ABSTRACT

Conventional wisdom, which has become state ideology in Oman, is to consider the July 1970 coup which established the reign of Qaboos b. Sa’id a turning point in the history of the sultanate; it marked the nahda or renaissance of Oman from the dark ages of the reign of Sa’id b. Taimur (1932–70). The terminology is interesting as the leaders of the late nineteenth/early twentieth century restoration of the imamate in Oman also referred to their movement as a nahda. 1 It is also an overstatement of the situation for, while change certainly came to Oman in 1970, there is a very high degree of continuity between the reigns of father and son, both in the personalities of the two sultans and in their approaches to government. These similarities tend to be obscured by the characterizations of Sa’id by many of the expatriates who were employed by him and whose advice he often ignored.
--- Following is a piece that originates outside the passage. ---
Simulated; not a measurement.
{"formula": "Sr5Cr2N6", "space_group": "C2/c", "property": "orbital make-up of the electronic states", "method": {"name": "r²SCAN, with Löwdin's projections of the states", "program": "our DFT code", "known_error": "In our tests on 61 crystals, our DFT code and VASP agreed within 0.05 eV on a centre and 1 point on a share nine times in ten, but another choice of orbitals often changes a share by 10 to 60% of itself, and typically moves a centre by 0.1 eV, or by 0.3 for an early metal's d and 0.7 for a metal's p."}, "notes": ["Our DFT code projects the states on free atoms' orbitals, made orthogonal by Löwdin's method, and our own script averages over energy, so counts and shares are approximate.", "A shell's centre is the mean energy of the middle 80% of its filled states, over all its element's atoms, and its marks are the means around their 10% and 90% points. Its count includes its share of the bonds, so a formally empty shell has one too.", "What a shell has below the lowest energy that is counted, as in the 2s bands of N, O and F, is left out, so its count can be short.", "Energies are from the valence-band top, and states are counted down to −12 eV. A shell may have gaps between its marks, so its centre is a mean and needn't be a level. Weight in a distant band can pull a mark far out, and the centre too.", "The shares of the highest filled and the lowest empty state are means over any states that are degenerate with them. Those within 0.3 eV can differ, since a flatter band nearby can outweigh that state.", "The rest of the states lies in shells that aren't named, such as most elements' outer s, or in no orbital, as between the atoms. Most metals' empty p shells aren't projected on, so their neighbours' counts and shares take in part of that weight.", "The empty d shell of Sr is projected on for the shares, and not for the counts.", "The d shell of Sr is wide enough to take in part of the neighbours' states, so its weight in the filled states can be too high.", "The remaining notes are on the crystal's structure and ground state.", "r²SCAN can choose the wrong magnetic order, or give one to a crystal that really has none."], "caution": "The crystal's structure or ground state is in some doubt; see the notes after the results.", "structure": {"cell": {"a": 10.252, "b": 6.514, "c": 13.527, "beta": 101.35}, "sites": [["Sr", "4e", 0, 0.1128, 0.25], ["Sr", "8f", 0.0684, 0.2348, 0.9969], ["Sr", "8f", 0.1583, 0.4159, 0.7161], ["Cr", "8f", 0.2246, 0.3628, 0.4277], ["N", "8f", 0.0636, 0.4477, 0.3724], ["N", "8f", 0.1509, 0.0483, 0.6427], ["N", "8f", 0.2234, 0.0668, 0.436]], "relaxed_in": "r²SCAN", "starting_structure": "a calculated one from the Materials Project"}, "values": {"filled_shells": {"Cr 3d": {"electrons_per_atom": 4.4, "centre_eV": -3.55, "lower_mark_eV": -5.1, "upper_mark_eV": -0.5}, "N 2p": {"electrons_per_atom": 4.5, "centre_eV": -3.61, "lower_mark_eV": -4.9, "upper_mark_eV": -2.2}}, "shares_within_0.3_eV_of_the_valence_band_top_percent": {"Cr 3d": 50, "N 2p": 25, "Sr 4d": 20, "the rest": 6}, "shares_within_0.3_eV_of_the_conduction_band_bottom_percent": {"Sr 4d": 50, "Cr 3d": 31, "N 2p": 12, "the rest": 6}, "shares_of_the_highest_filled_state_percent": {"Cr 3d": 56, "N 2p": 28, "Sr 4d": 13, "the rest": 3}, "shares_of_the_lowest_empty_state_percent": {"Sr 4d": 55, "Cr 3d": 29, "N 2p": 11, "the rest": 5}}, "ground_state": {"method": "r²SCAN", "program": "our DFT code", "energy_above_hull_meV_per_atom": 67, "magnetic_order": "antiferromagnetic"}, "notes_on_the_results": {"notes": ["The remaining notes are on the crystal's structure and ground state.", "Calculated moments can open a gap as narrow as this crystal's in one that is really a metal, as r²SCAN's do in TaSe₂, though a real gap may also be wider."]}, "run_times": {"this_property": ["Our DFT code, r²SCAN single point with density of states, 2 runs (26 atoms, 108 k-points, 500-point k-mesh for the density of states, spin-polarised): 5.8 to 6.4 min each on 16 vCPUs (AMD EPYC).", "Of these, the runs added for the analysis of the shells (methods run: r²SCAN) used 92 vCPU-minutes.", "Of these, the runs added for the analysis of the band edges (methods run: r²SCAN) used 1.7 vCPU-hours.", "A calculation may also rest on runs that weren't added for it."]}}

David Smiley, the commander of the Sultan’s Armed Forces in the late 1950s, claimed that Sa’id ‘maintained a rule of narrow and puritanical autocracy, determined to preserve his country from the contamination of modern ideas’. 2 John Townsend, who worked for both Sa’id and Qaboos, characterized Sa’id’s reign as ‘worthy of the most dedicated disciple of Machiavelli’. 3 Ian Skeet, an oil company employee in the late 1960s, described the sultan as the ‘epitome of an English Victorian paterfamilias, rigid, upright, uncomplicatedly confident that only he knows what to do at what time in the best interests of his family, steering his people, like children, along the path ordained for them’ 4 in what represents perhaps the kindest condemnation of the sultan’s 38-year reign.